The-britannia-bar-3Very little is cool about Britannia these days. Brexit is an unmitigated disaster, Meghan and Kate are bickering, and 97-year-old Prince Philip had his car keys taken away (he mowed down an innocent commoner earlier this year).

Moribund and dysfunctional as it might be, Britain is also strangely progressive—arguably way ahead of us Yanks—when it comes to tackling the gender pay gap. Last year, the U.K. implemented legislation that requires businesses with 250 or more employees to report the wage and bonus pay gaps between men and women.

That’s radical stuff. As someone who covers the gender front, I can tell you it’s impossible to pry that kind of information from law firms. And if I ask nicely, most firms would voice indignation, as if I’ve crossed a sacred line.

Firms won’t volunteer their own gender pay gap details, which is why I think strong-arming is in order. How else are we to cut through all the hype that firms throw at us about how wonderful they are to women—the endless parental leave, the posh lactation rooms, the expensive coaching sessions—and get to what really matters: the pay differential between men and women.

Of course, the U.K. requirement hasn’t resulted in total transparency. One technicality is that the law only requires that “employee” pay be disclosed, rather than that of partners. When the law came into effect last year, The American Lawyer affiliate Legal Week reported that less than a third of the U.K.’s top 50 firms provided information about partner pay. And some firms that have disclosed partner pay are being less than forthright, lumping partner pay in with that of administrators.

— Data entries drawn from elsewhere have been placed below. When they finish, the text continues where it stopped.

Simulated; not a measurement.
{"formula": "NbV2B4", "space_group": "Immm", "property": "Bader charges", "method": {"name": "r²SCAN, with Bader's analysis of the density", "program": "our DFT code", "known_error": "In our tests on over 100 crystals, our DFT code's and VASP's mean charges of an element differed by 0.01 e in the median, and by about 0.3 e at most, in perchlorates, where our DFT code's match a calculation with all the electrons."}, "notes": ["Sites are numbered by element in the order of the structure's list, and are given only where an element's atoms differ by 0.05 e or more.", "A Bader charge is not an oxidation state: in a salt it's usually smaller, and in an alloy it also counts how the atoms share the space.", "Our own script averages the atoms' charges, and gives any maximum of the density on a bond between two like atoms of a non-metal or metalloid to those atoms.", "Electrons between the atoms, as in an electride, count as an atom's unless the density has a maximum there."], "structure": {"cell": {"a": 3.033, "b": 3.148, "c": 13.382}, "sites": [["Nb", "2a", 0, 0, 0], ["V", "4j", 0.5, 0, 0.1883], ["B", "4i", 0, 0, 0.4304], ["B", "4j", 0.5, 0, 0.3592]], "relaxed_in": "r²SCAN", "starting_structure": "a calculated one from the Alexandria database"}, "values": {"mean_charges_e": {"Nb": 1.45, "V": 1.11, "B": -0.92}, "charges_of_unlike_sites_e": {"B1": -0.87, "B2": -0.97}, "mean_basin_volumes_Å3": {"Nb": 10.8, "V": 9.2, "B": 8.7}}, "ground_state": {"method": "r²SCAN", "program": "our DFT code", "energy_above_hull_meV_per_atom": 13, "magnetic_order": "none"}, "run_times": {"this_property": ["Our DFT code, r²SCAN single point with Bader charges (7 atoms, 1,600 k-points): 23 s on 4 vCPUs (AMD EPYC)."]}}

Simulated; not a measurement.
{"formula": "ZnMnIn2O6", "space_group": "R3", "property": "electric field gradients and quadrupole couplings", "method": {"name": "r²SCAN+U (U = 1.7 eV on Mn)", "program": "dft", "known_error": "In our tests on 74 crystals, none a known magnet or with a U, 83 quadrupole couplings lay typically 10% from the measured ones, but small ones can be far off, and in four salts with nearly degenerate d orbitals Fe's Mössbauer splittings were mostly 1.6 to 3 times too large."}, "notes": ["The gradients are for atoms at rest. Vzz is the tensor's principal value of largest size. A coupling is the size of eQVzz/h, for the isotope's tabulated quadrupole moment Q (Stone, IAEA, INDC(NDS)-0833, 2021). A site's number counts its element's sites in the structure's order.", "Spin–orbit coupling is left out, which can move the gradients at and beside In. In our tests it moved some heavy elements' by next to nothing, and Bi's in Bi₂Se₃ by over half.", "The gradients are those of the magnetic state, whose order, uneven filling of the orbitals or slight distortion can give a site a gradient or an asymmetry that the structure's symmetry forbids. Where it makes a site's atoms differ, the largest is given. An NQR line leaves out the hyperfine field of that order, which would split it.", "The remaining notes are on the crystal's structure and ground state.", "In our tests on oxides, the gap in r²SCAN with a U missed measured ones by 0.5 eV on average, and was about as often too wide as too narrow.", "r²SCAN+U can choose the wrong magnetic order, or give one to a crystal that really has none."], "caution": "Some of these results are doubtful; see the notes after them.", "values": {"sites": {"Zn": {"Vzz_1e21_V_per_m2": 3.05, "asymmetry": 0.0, "isotope": "67Zn", "quadrupole_coupling_size_MHz": 8.99, "highest_NQR_line_MHz": 2.7}, "Mn": {"Vzz_1e21_V_per_m2": 0.056, "asymmetry": 0.0, "isotope": "55Mn", "quadrupole_coupling_size_MHz": 0.446, "highest_NQR_line_MHz": 0.134}, "In1": {"Vzz_1e21_V_per_m2": 5.61, "asymmetry": 0.0, "Vzz_axis": "along c", "isotope": "115In", "quadrupole_coupling_size_MHz": 105, "highest_NQR_line_MHz": 17.4}, "In2": {"Vzz_1e21_V_per_m2": 7.99, "asymmetry": 0.0, "Vzz_axis": "along c", "isotope": "115In", "quadrupole_coupling_size_MHz": 149, "highest_NQR_line_MHz": 24.9}, "O1": {"Vzz_1e21_V_per_m2": -5.98, "asymmetry": 0.98, "isotope": "17O", "quadrupole_coupling_size_MHz": 3.7, "highest_NQR_line_MHz": 0.982}, "O2": {"Vzz_1e21_V_per_m2": -5.48, "asymmetry": 0.88, "isotope": "17O", "quadrupole_coupling_size_MHz": 3.39, "highest_NQR_line_MHz": 0.915}}}, "structure": {"cell": {"a": 5.267, "c": 13.866}, "sites": [["Zn", "3a", 0, 0, 0], ["Mn", "3a", 0, 0, 0.4836], ["In", "3a", 0, 0, 0.2723], ["In", "3a", 0, 0, 0.7801], ["O", "9b", 0.0036, 0.6225, 0.2207], ["O", "9b", 0.0599, 0.3712, 0.0605]], "relaxed_in": "r²SCAN+U (U = 1.7 eV on Mn)", "starting_structure": "a calculated one from the Alexandria database"}, "ground_state": {"method": "r²SCAN+U", "program": "dft", "energy_above_hull_meV_per_atom": 50, "magnetic_order": "ferromagnetic"}, "notes_on_the_results": {"notes": ["By Löwdin's projections, In1's p orbital along the axis of Vzz holds 0.39 electrons, and the two across it 0.41 each on average; In2's p orbital along the axis of Vzz holds 0.39 electrons, and the two across it 0.42 each on average. These counts move charge from anions to cations, so they compare only between sites with like neighbours, and to about 0.03 electron. In our tests an imbalance of under 0.2 electron followed the gradient poorly.", "Where the asymmetry is near 1, Vzz's sign and axis say little."]}, "run_times": {"this_property": ["r²SCAN+U single point with electric field gradients (10 atoms, 8×8×8 k-mesh, spin-polarised): 23 s on 16 vCPUs (AMD EPYC).", "r²SCAN+U single point (10 atoms, 8×8×8 k-mesh, spin-polarised): 30 s on 16 vCPUs (AMD EPYC).", "Together these used 14 vCPU-minutes."]}}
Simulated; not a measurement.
{"formula": "Ca2CuGa2", "space_group": "C2/m", "property": "Bader charges", "method": {"name": "r²SCAN, with Bader's analysis of the density", "program": "our DFT code", "known_error": "In our tests on over 100 crystals, our DFT code's and VASP's mean charges of an element differed by 0.01 e in the median, and by about 0.3 e at most, in perchlorates, where our DFT code's match a calculation with all the electrons."}, "notes": ["Sites are numbered by element in the order of the structure's list, and are given only where an element's atoms differ by 0.05 e or more.", "A Bader charge is not an oxidation state: in a salt it's usually smaller, and in an alloy it also counts how the atoms share the space.", "Our own script averages the atoms' charges, and gives any maximum of the density on a bond between two like atoms of a non-metal or metalloid to those atoms.", "Electrons between the atoms, as in an electride, count as an atom's unless the density has a maximum there."], "structure": {"cell": {"a": 10.404, "b": 4.456, "c": 10.82, "beta": 118.61}, "sites": [["Ca", "4i", 0.012, 0, 0.3331], ["Ca", "4i", 0.1972, 0, 0.1123], ["Cu", "4i", 0.2746, 0, 0.6464], ["Ga", "4i", 0.3507, 0, 0.4388], ["Ga", "4i", 0.4983, 0, 0.1168]], "relaxed_in": "r²SCAN", "starting_structure": "a calculated one from the Alexandria database"}, "values": {"mean_charges_e": {"Ca": 1.34, "Cu": -0.72, "Ga": -0.98}, "charges_of_unlike_sites_e": {"Ga1": -0.62, "Ga2": -1.34}, "mean_basin_volumes_Å3": {"Ca": 15.1, "Cu": 21.3, "Ga": 29.3}}, "ground_state": {"method": "r²SCAN", "program": "our DFT code", "energy_above_hull_meV_per_atom": 20, "magnetic_order": "none"}, "run_times": {"this_property": ["Our DFT code, r²SCAN single point with Bader charges (10 atoms, 450 k-points): 18 s on 16 vCPUs (AMD EPYC)."]}}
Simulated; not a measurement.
{"formula": "CuInTiTe3", "space_group": "P2_1/m", "property": "band gap", "method": {"name": "HSE06, without phonons or spin–orbit coupling, but for the values that name the coupling", "program": "dft", "known_error": "In our tests HSE06 closed several narrow gaps, of up to 0.3 eV, and an optical one of 0.75 eV. A zero can also be false where the real crystal has a lower symmetry."}, "notes": ["The calculation keeps the crystal's symmetry, so it could miss a gap that needs orbitals or charges to order, or atoms to pair.", "The change that spin–orbit coupling makes to the gap is from HSE06 made self-consistent with it.", "A gap that the coupling opens usually lies between inverted bands.", "The remaining notes are on the crystal's structure and ground state.", "r²SCAN+rVV10 puts Cu's and Ag's filled d levels too high, so such a compound's gap is typically 0.6 to 1.1 eV too narrow, and can close."], "structure": {"cell": {"a": 8.587, "b": 3.961, "c": 9.825, "beta": 110.27}, "sites": [["Cu", "2e", 0.0784, 0.25, 0.0951], ["In", "2e", 0.2475, 0.25, 0.7603], ["Ti", "2e", 0.7061, 0.25, 0.6751], ["Te", "2e", 0.0842, 0.25, 0.3597], ["Te", "2e", 0.5433, 0.25, 0.3675], ["Te", "2e", 0.7521, 0.25, 0.9599]], "relaxed_in": "r²SCAN+rVV10", "starting_structure": "a calculated one from the Open Quantum Materials Database"}, "values": {"band_gap_eV": 0.0, "band_gap_with_spin_orbit_eV": 0.05}, "ground_state": {"method": "r²SCAN+rVV10", "program": "dft", "energy_above_hull_meV_per_atom": 67, "band_gap_eV": 0.0, "band_gap_with_spin_orbit_eV": 0.0, "magnetic_order": "none"}, "notes_on_the_results": {"notes": ["The bands touch, cross or nearly do, so any gap is under 0.05 eV.", "The band edges aren't followed once the gap has closed, so how far the bands overlap or have crossed is unknown."]}, "run_times": {"this_property": ["HSE06 single point with band energies (12 atoms, 48 k-points, bands at 11 k-points): 43 s on 16 vCPUs (AMD EPYC).", "HSE06 single point (12 atoms, 48 k-points): 32 s on 16 vCPUs (Intel Xeon).", "HSE06+SOC single point with band energies, 3 runs (12 atoms, 48 k-points): from 8.4 min (bands at 10 k-points) to 10 min (bands at 11 k-points) on 32 vCPUs (Intel Xeon), summing to 28 min.", "Together these used 16 vCPU-hours."]}}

That said, there’s pressure on firms to disclose the gender pay gap for partners. In fact, some firms are trying to be shining examples by disclosing more than the law requires. Recently, Baker McKenzie not only disclosed the gender pay gap among its partners (the mean gender pay gap was 14 percent, while its median gap was 30 percent), but also the pay gap for its minority partners and employees (of the partners who disclosed their ethnicity, there was a 7 percent mean and no median ethnicity pay gap).

And Clifford Chance went a step further, disclosing its LGBTQ and disability pay gap, on top of its gender and ethnicity pay gap data.

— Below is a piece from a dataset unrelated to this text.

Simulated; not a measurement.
{"formula": "ScRh3B4", "space_group": "P6_3/m", "property": "electric field gradients and quadrupole couplings", "method": {"name": "r²SCAN", "program": "dft", "known_error": "In our tests on 74 crystals, 83 quadrupole couplings of various elements lay typically 10% from the measured ones, and within 25% four times in five, though small ones can be far off."}, "notes": ["The gradients are for atoms at rest. Vzz is the tensor's principal value of largest size. A coupling is the size of eQVzz/h, for the isotope's tabulated quadrupole moment Q (Stone, IAEA, INDC(NDS)-0833, 2021). A site's number counts its element's sites in the structure's order."], "caution": "Some of these results are doubtful; see the notes after them.", "structure": {"cell": {"a": 7.689, "c": 3.29}, "sites": [["Sc", "2c", "1/3", "2/3", 0.25], ["Rh", "6h", 0.3321, 0.0814, 0.25], ["B", "2b", 0, 0, 0], ["B", "6h", 0.455, 0.408, 0.25]], "relaxed_in": "r²SCAN", "starting_structure": "a guess, made by putting other elements into another crystal's structure, and relaxing or resizing it with learned potentials"}, "values": {"sites": {"Sc": {"Vzz_1e21_V_per_m2": -0.44, "asymmetry": 0.0, "isotope": "45Sc", "quadrupole_coupling_size_MHz": 2.36, "highest_NQR_line_MHz": 0.505}, "Rh": {"Vzz_1e21_V_per_m2": 4.97, "asymmetry": 0.51}, "B1": {"Vzz_1e21_V_per_m2": -2.21, "asymmetry": 0.0, "Vzz_axis": "along c (towards a neighbouring B)", "isotope": "11B", "quadrupole_coupling_size_MHz": 2.17, "highest_NQR_line_MHz": 1.08}, "B2": {"Vzz_1e21_V_per_m2": -0.71, "asymmetry": 0.4, "Vzz_axis": "at right angles to c (towards a neighbouring Rh)", "isotope": "11B", "quadrupole_coupling_size_MHz": 0.692, "highest_NQR_line_MHz": 0.355}}}, "ground_state": {"method": "r²SCAN", "program": "dft", "energy_above_hull_meV_per_atom": 0, "magnetic_order": "none"}, "notes_on_the_results": {"notes": ["By Löwdin's projections, B1's p orbital along the axis of Vzz holds 1.01 electrons, and the two across it 0.82 each on average; B2's p orbital along the axis of Vzz holds 0.91 electrons, and the two across it 0.82 each on average. These counts move charge from anions to cations, so they compare only between sites with like neighbours, and to about 0.03 electron. In our tests an imbalance of under 0.2 electron followed the gradient poorly.", "At Sc and Rh, a coarser mesh of k-points may change the gradient by up to a quarter, or by 0.04 × 10²¹ V/m² where it is small."]}, "run_times": {"this_property": ["r²SCAN single point with electric field gradients, 2 runs (16 atoms): 6 s (735 k-points) and 12 s (1,425 k-points) on 16 vCPUs (AMD EPYC).", "r²SCAN single point (16 atoms, 735 k-points): 10 s on 16 vCPUs (AMD EPYC).", "Together these used 7.5 vCPU-minutes."]}}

Another interesting nugget: U.S. firms with U.K. offices, which are subject to the rule, are sometimes providing information about the gender pay gap among partners that they don’t disclose in this country. For instance, Legal Week reports that White & Case forked over information about its pay gap for both contract partners (3.7 percent in favor of men) and equity partners (34.9 percent in favor of men).

So should the U.S. adopt the U.K.’s law on the gender pay gap? (President Obama proposed a similar law in 2016, but it was ultimately killed by President Trump.)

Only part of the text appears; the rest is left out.